- **REQUIRED WORK**
Please write out exactly the lines of the data below from the line holding "equals 10.7 Å³/atom." through the line holding "Within r2SCAN meta-GGA, MoTiNiO$_6$", and leave out the rest.

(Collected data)
——

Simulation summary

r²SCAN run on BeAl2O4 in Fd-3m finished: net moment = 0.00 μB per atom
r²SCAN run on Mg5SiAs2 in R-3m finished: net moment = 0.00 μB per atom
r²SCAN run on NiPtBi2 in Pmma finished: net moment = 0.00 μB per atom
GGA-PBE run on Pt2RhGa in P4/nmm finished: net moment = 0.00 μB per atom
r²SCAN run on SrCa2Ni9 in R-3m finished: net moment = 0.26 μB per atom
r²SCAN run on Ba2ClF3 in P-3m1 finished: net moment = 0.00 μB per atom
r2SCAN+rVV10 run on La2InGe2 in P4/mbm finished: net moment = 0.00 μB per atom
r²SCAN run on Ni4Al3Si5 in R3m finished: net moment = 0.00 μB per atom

——

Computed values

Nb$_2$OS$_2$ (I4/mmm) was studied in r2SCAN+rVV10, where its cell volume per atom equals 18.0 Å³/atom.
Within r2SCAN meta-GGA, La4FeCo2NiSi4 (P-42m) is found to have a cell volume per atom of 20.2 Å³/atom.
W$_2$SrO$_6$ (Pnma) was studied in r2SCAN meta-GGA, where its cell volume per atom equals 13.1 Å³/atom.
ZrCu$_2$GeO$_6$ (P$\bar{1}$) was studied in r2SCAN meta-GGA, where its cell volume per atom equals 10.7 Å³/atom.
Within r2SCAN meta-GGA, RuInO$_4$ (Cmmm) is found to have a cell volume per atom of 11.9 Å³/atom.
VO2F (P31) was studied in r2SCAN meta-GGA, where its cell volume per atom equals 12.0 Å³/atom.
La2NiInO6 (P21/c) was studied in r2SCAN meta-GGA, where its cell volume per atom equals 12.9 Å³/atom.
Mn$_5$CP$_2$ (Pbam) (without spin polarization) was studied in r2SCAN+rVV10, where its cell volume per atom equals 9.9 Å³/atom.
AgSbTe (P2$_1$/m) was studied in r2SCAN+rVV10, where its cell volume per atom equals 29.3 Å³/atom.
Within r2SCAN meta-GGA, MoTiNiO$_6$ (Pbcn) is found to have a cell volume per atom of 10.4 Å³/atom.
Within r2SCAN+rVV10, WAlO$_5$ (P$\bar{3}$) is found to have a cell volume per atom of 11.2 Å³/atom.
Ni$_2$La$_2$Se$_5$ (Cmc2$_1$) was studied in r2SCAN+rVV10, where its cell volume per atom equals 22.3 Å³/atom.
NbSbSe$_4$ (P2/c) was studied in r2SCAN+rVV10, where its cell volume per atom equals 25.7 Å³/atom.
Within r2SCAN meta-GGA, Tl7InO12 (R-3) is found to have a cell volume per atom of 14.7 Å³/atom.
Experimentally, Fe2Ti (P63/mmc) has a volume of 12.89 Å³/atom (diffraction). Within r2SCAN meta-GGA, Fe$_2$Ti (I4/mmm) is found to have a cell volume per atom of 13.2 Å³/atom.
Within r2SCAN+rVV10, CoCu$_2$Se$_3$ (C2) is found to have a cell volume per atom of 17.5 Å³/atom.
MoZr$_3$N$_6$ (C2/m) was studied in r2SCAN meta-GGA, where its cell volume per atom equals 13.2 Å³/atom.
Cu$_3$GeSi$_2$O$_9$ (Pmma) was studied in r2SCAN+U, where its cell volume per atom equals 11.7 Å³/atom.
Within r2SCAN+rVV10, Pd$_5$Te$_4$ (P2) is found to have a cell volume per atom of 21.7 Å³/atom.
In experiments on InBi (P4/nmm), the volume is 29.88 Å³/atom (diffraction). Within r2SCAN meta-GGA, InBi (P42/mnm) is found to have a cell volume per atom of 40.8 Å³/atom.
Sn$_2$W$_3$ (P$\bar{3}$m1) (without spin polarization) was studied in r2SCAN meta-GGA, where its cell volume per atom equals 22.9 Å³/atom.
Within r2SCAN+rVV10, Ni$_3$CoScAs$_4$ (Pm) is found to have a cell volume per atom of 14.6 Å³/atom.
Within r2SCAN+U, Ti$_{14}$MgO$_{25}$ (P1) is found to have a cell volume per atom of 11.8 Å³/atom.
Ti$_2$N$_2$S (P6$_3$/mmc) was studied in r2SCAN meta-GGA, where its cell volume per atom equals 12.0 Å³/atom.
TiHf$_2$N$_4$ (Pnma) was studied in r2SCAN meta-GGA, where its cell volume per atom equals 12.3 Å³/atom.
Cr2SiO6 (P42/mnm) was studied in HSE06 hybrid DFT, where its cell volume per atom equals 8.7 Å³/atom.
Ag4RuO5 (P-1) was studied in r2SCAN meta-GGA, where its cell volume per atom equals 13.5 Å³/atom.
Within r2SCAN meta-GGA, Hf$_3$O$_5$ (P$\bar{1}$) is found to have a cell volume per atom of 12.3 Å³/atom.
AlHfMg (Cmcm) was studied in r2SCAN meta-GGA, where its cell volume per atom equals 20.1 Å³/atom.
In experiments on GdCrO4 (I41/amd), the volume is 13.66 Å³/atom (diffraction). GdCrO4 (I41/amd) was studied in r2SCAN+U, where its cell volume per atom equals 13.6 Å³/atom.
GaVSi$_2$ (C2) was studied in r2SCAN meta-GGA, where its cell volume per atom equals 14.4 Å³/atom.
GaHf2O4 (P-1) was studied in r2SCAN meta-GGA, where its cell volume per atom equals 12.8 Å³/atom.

——

- **REPLY TO THE TASK**
ZrCu$_2$GeO$_6$ (P$\bar{1}$) was studied in r2SCAN meta-GGA, where its cell volume per atom equals 10.7 Å³/atom.
Within r2SCAN meta-GGA, RuInO$_4$ (Cmmm) is found to have a cell volume per atom of 11.9 Å³/atom.
VO2F (P31) was studied in r2SCAN meta-GGA, where its cell volume per atom equals 12.0 Å³/atom.
La2NiInO6 (P21/c) was studied in r2SCAN meta-GGA, where its cell volume per atom equals 12.9 Å³/atom.
Mn$_5$CP$_2$ (Pbam) (without spin polarization) was studied in r2SCAN+rVV10, where its cell volume per atom equals 9.9 Å³/atom.
AgSbTe (P2$_1$/m) was studied in r2SCAN+rVV10, where its cell volume per atom equals 29.3 Å³/atom.
Within r2SCAN meta-GGA, MoTiNiO$_6$ (Pbcn) is found to have a cell volume per atom of 10.4 Å³/atom.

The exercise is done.